The world moves forward, understanding improves, and research needs become ever more sophisticated. As research administrators and researchers alike have pointed out for years, the needs of the sector evolve as research sophistication increases.
Bluntly put, more sophistication demands more funds.
But it’s not just the rising costs of facilities, staff and materials, or the ceaseless march of advancing technology drives those costs. Sophisticated and complex research is a magnet for ever-evolving regulation.
Here’s just one example: the more universities commit to digital transformation (an enabler of greater sophistication in not just research but also in education), the greater their cybersecurity risks. In response, legislative amendments have made cybersecurity obligations levied upon universities more complex. Other examples might include the iterative changes to ERA and EI, which always levy their own administrative costs upon universities and take thousands of hours of labour, or perhaps how increased international collaboration in research has been met with a new national security process.
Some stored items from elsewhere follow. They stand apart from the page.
Output of a DFT surrogate for real and hypothetical materials:

| formula | symmetry | case | theory | formation energy of a close antisite pair [eV] |
|---|---|---|---|---|
| Hf5Sb3N | P63/mcm | pair of Sb_Hf and Hf_Sb antisite defects, charge: 0 | ML-DFT-r2SCAN | 3.29 |
| Gd2MgO4 | Pnma | pair of Gd_Mg and Mg_Gd antisite defects, charge: 0 | ML-DFT-r2SCAN | 1.37 |
| Ag3BiCd2O6 | C2/m | Ag and Cd on each other's sites, charge: 0 | ML-DFT-r2SCAN | 1.49 |
| TbZn7Pd3 | Immm | Zn and Tb on each other's sites, charge: 0 | ML-DFT-r2SCAN | 1.65 |
| Hf3CN | R3m | pair of C_N and N_C antisite defects, charge: 0 | ML-DFT-r2SCAN | -0.13 |
| HfTiSb | P4/nmm | pair of Ti_Sb and Sb_Ti antisite defects, charge: 0 | ML-DFT-r2SCAN | 2.58 |
| NiCr3S6 | R-3 | pair of Ni_Cr and Cr_Ni antisite defects, charge: 0 | ML-DFT-r2SCAN | 0.43 |
| Ag7Ir | Fm-3m | pair of Ir_Ag and Ag_Ir antisite defects, charge: 0 | ML-DFT-r2SCAN | 0.10 |
| AcBiO4 | C2/c | Bi and Ac on each other's sites, charge: 0 | ML-DFT-r2SCAN | 1.99 |
| YRhIn5 | P4/mmm | pair of In_Rh and Rh_In antisite defects, charge: 0 | ML-DFT-r2SCAN | 2.41 |
| SbH16C12Br2N | P1 | pair of H_Br and Br_H antisite defects, charge: 0 | ML-DFT-r2SCAN | 1.84 |
| B5AsN4 | P-3m1 | As and B on each other's sites, charge: 0 | ML-r2SCAN+rVV10 | 5.07 |
| Sr3AlN3 | Cmce | pair of Al_Sr and Sr_Al antisite defects, charge: 0 | ML-r2SCAN+rVV10 | 4.02 |
| MgSc3 | Pm-3m | pair of Sc_Mg and Mg_Sc antisite defects, charge: 0 | ML-DFT-r2SCAN | 0.48 |
| YMg2Pd | Cmcm | pair of Mg_Y and Y_Mg antisite defects, charge: 0 | ML-DFT-r2SCAN | 1.06 |
| Ir3Pt | Pbam | Pt and Ir on each other's sites, charge: 0 | ML-DFT-r2SCAN | 0.09 |
| Y3Ag3Ga8 | Immm | pair of Ag_Ga and Ga_Ag antisite defects, charge: 0 | ML-DFT-r2SCAN | 0.21 |
| Be4BCl3F8 | Amm2 | pair of Be_Cl and Cl_Be antisite defects, charge: 0 | ML-DFT-r2SCAN | 5.55 |
| CaAmV2O8 | I-4m2 | Ca and Am on each other's sites, charge: 0 | ML-DFT-r2SCAN | 1.27 |
| SrSb4O11 | P6322 | pair of Sb_Sr and Sr_Sb antisite defects, charge: 0 | ML-DFT-r2SCAN | 6.49 |
| Pt2B7 | Pbam | B and Pt on each other's sites, charge: 0 | ML-DFT-r2SCAN | 2.56 |
| Ni2W(CO)8 | I4/mcm | pair of Ni_W and W_Ni antisite defects, charge: 0 | ML-DFT-r2SCAN | 3.21 |
| Mg2VF6 | P42/mnm | V and Mg on each other's sites, charge: 0 | ML-r2SCAN+U | 1.04 |
| HfMo3S8 | P-6m2 | Mo and Hf on each other's sites, charge: 0 | ML-r2SCAN+rVV10 | 1.29 |
| Cu2V3HfS8 | Pmna | V and Hf on each other's sites, charge: 0 | ML-DFT-r2SCAN | 0.21 |
| CaPtAu2 | Cmcm | pair of Au_Pt and Pt_Au antisite defects, charge: 0 | ML-DFT-r2SCAN | 0.16 |
| LaZnTl | P63/mmc | Zn and Tl on each other's sites, charge: 0 | ML-DFT-r2SCAN | 0.32 |
| BaBAsO5 | P3121 | pair of As_B and B_As antisite defects, charge: 0 | ML-DFT-r2SCAN | 2.82 |
| MgHfMn2 | P4/mmm | pair of Mg_Mn and Mn_Mg antisite defects, charge: 0 | ML-DFT-r2SCAN | 0.27 |
| TaAg6Sn2Ge2Au8 | I4/mmm | pair of Ge_Au and Au_Ge antisite defects, charge: 0 | ML-DFT-r2SCAN | 0.19 |
| Ba2IrIn | Cm | pair of In_Ir and Ir_In antisite defects, charge: 0 | ML-DFT-r2SCAN | 0.89 |
| Li2WO4 | P2/c | pair of W_Li and Li_W antisite defects, charge: 0 | ML-DFT-r2SCAN | 3.72 |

Values estimated by a neural network for known or invented materials (not simulated directly)

With ML-RPBE, we obtain for CaNi₇Au₅₆(111) surface (Fm-3m) an E_ads of CH₃ (RPBE) of 0.8 eV.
According to ML-HSE06+SOC, the ZnCdSe (18.75% Zn)/Zn$_{0.375}$Cd$_{0.5625}$Mg$_{0.0625}$Se heterojunction grown on ZnTe(001) (remark: this method failed a lab check) has a VBO (Zn$_{0.1875}$Cd$_{0.8125}$Se relative to Zn$_{0.375}$Cd$_{0.5625}$Mg$_{0.0625}$Se) of 0.00 eV. According to ML-r²SCAN+rVV10 with HSE06 band edges, trigonal SnS$_{2}$(0001) covered by cubic Xe(110) has a VBO (Xe relative to SnS$_{2}$) of -0.68 eV.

Surrogate-model predictions for known or invented materials (not calculations)

We ran ML-r2SCAN on Ti₅Ge₃/In₂AsP (110) and found that its interfacial energy is 0.33 J/m^2.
Values estimated by a neural network

At the ML-r²SCAN level, Ba2InCo2Cu [No. 12] shows a 66 component of the elastic stiffness tensor in Voigt notation of 15.2 GPa.
According to ML-r²SCAN, Ta4ZrGe [No. 97] has a 66 component of the elastic stiffness tensor in Voigt notation of 98.4 GPa.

Al3RhO4F4 [C2/c]
functional: ML-r2SCAN meta-GGA
me*: 3 m_e

amorphous Si42In29B29 oxynitride with 24% N
functional: ML-r2SCAN+rVV10
remark: a learned potential made the glass
formation energy per atom (E_form): -2.1 eV/atom

cubic TiW(110) [bcc (110)]/cubic SnTe(100) stack
functional: ML-r2SCAN+rVV10 with HSE06 band edges
remark: this method failed a lab check
n-type Schottky barrier: 0.3 eV

Ti2V5Mo2 [C2/m]
functional: ML-HSE06 hybrid DFT
predicted electronic band gap: 0.0 eV

amorphous La64Si23Al9Sc4 oxide
functional: an ML model of a learned potential
mass per unit volume: 5.2 g/cm3

monoclinic Ir-Sn compound Ir2Sn3 [C2/c, no. 15], neutral Ir monovacancy (V_Ir), μ_Ir at the Ir-rich limit
functional: ML-r2SCAN meta-GGA
ΔEf: 1.3 eV

trigonal Li17Zr9C12N6 [P3m1, no. 156]
functional: ML-r2SCAN meta-GGA
predicted electronic band gap: 0.0 eV

orthorhombic CuInO(AsO4) [Pnnm, no. 58]
functional: ML-HSE06 hybrid DFT
predicted electronic band gap: 3.6 eV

Estimates, from a fitted model

# ML-estimated photoelectric work function [electronvolts]; ML-estimated volume per atom [Å^3]; ML-estimated polycrystalline shear modulus [GPa]; ML-estimated Debye temperature [kelvin]
GaBiH9C3I3 is 4.7 18.1 5.1 140
tin selenide SnSe3 [Pm-3m] is 5.1 26 16.1 180
yttrium germanide YGe2 is 4.1 21 32.5 280
calcium strontium oxide Ca3SrO is 2.9 32 15.9 270
silver bismuth sulfide Ag3BiS3 is 5.1 22 9.1 130
Cs3Fe4PSb3 is 2.3 29 16.2 180
magnesium nickel phosphide MgNi6P4 is 4.6 12.2 62 400
europium oxide Eu0.7O0.3 is 2.5 28 20.4 200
# A fitted model's guesses (not simulated directly)

monoclinic AuMg3Sr2 in Cm, #8
functional: ML-r2SCAN
B/G: 2.36

cubic Sn12Ag4Sr in Im-3, #204
functional: ML-r2SCAN
optical reflectivity R at 450 nm: 71.6 %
Estimates, from a fitted model

For each compound: ML-estimated band-gap energy [eV]; ML-estimated energy of formation [eV/atom]; ML-estimated Debye θ [K]; ML-estimated total thermal conductivity [W/(m K)]
Ga$_{1.99}$Ge$_{0.01}$O$_{3}$ = 4.96 -2.26 563 12.9
AsPZn$_{0.9}$Cd$_{0.1}$ = 1.54 -0.27 327 2.83
TaCu4Ag3O8 = 1.70 -1.06 275 1.64
Cs$_{1.95}$K$_{0.05}$PtF$_{6}$ = 3.14 -2.36 165 0.92
CuSe$_{1.4}$S$_{0.6}$O$_{6}$Br$_{2}$ = 2.42 -0.77 187 1.34
GaN$_{0.81}$As$_{0.19}$ (P6$_{3}$mc) = 1.95 -0.55 526 19.7
Br$_{3}$N = 2.75 0.20 121 1.33
PSSmZn = 1.76 -1.46 329 2.59
Ba$_{2}$KNb$_{3}$O$_{10}$ = 3.28 -3.06 402 1.78
Sb2Te2.91O0.09 = 0.32 -0.14 162 1.06
In2Ga11As13 = 1.18 -0.38 318 9.9
Ca$_{2}$LaO$_{6}$Re = 0.76 -2.91 421 2.12
Li0.6Si0.7Sn1.3As2 = 0.95 -0.25 255 1.91
Hg$_{3}$Er$_{0.85}$Bi$_{0.15}$Se$_{4}$Br (P6$_{3}$mc) = 1.77 -0.75 143 0.407
CoC2N2O2 = 3.86 -0.49 350 4.25
Bi$_{2}$Br$_{2}$O$_{11}$W = 3.38 -0.80 231 0.96
BaBr$_{2}$O$_{2}$ = 3.22 -1.55 179 0.91
ReOSe = 1.02 -0.93 341 11.8
Ag$_{1.99}$Te$_{0.97}$Se$_{0.03}$ (P2$_{1}$/c) = 0.10 -0.12 155 0.316
CuGa$_{0.05}$In$_{0.95}$Te$_{2}$ (I-42d) = 0.99 -0.33 196 3.92
TlTbS$_{1.96}$O$_{0.04}$ = 1.95 -1.67 206 1.09
BaOPY = 1.73 -2.48 302 2.09
Ba$_{2}$HoO$_{6}$Ta = 4.48 -3.51 427 3.25
BiCsO$_{6}$Zr$_{2}$ = 3.32 -2.83 384 1.64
| Formula | Space group | Method | Result |
|---|---|---|---|
| Cu2 Mn1 P1 Se3 Si1 | C2/c | ML-r2SCAN meta-GGA | hole polaron mass 0.95 m_e |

The problem of funding more and more complex research always attracts commentary about revenue. It should also create conversations about the costs of administration, because—if we’re honest—rising research sophistication is very rarely accompanied by concomitant rises in systems or process sophistication. Unsophisticated and inefficient systems and processes exacerbate administrative overheads, and in the end, they mean that universities don’t really extract the full value from what funding they do get.
Australian universities are doing world-class, complex and sophisticated research, but their support structures are often decades out of date, and no longer fit for the purposes to which they’re put. They’re still subject to old and inefficient systems and processes, like:
- Systems lack integration and require data to be exported, rearranged and imported again elsewhere
- Research budgets are kept in spreadsheets which are then emailed around to relevant recipients
- Accrued technical debt encumbers processes, leaving them inappropriate for their modern uses
- There’s double, and even triple, handling of information, exposing processes to unnecessary human error
All of these inefficiencies take time and cost money, and every one of them can deliver stronger return on investment than the current industry standard. An evolving landscape of research sophistication and cost, universities must ensure their systems and processes are the equal of their sophisticated, complex, world-class research outputs.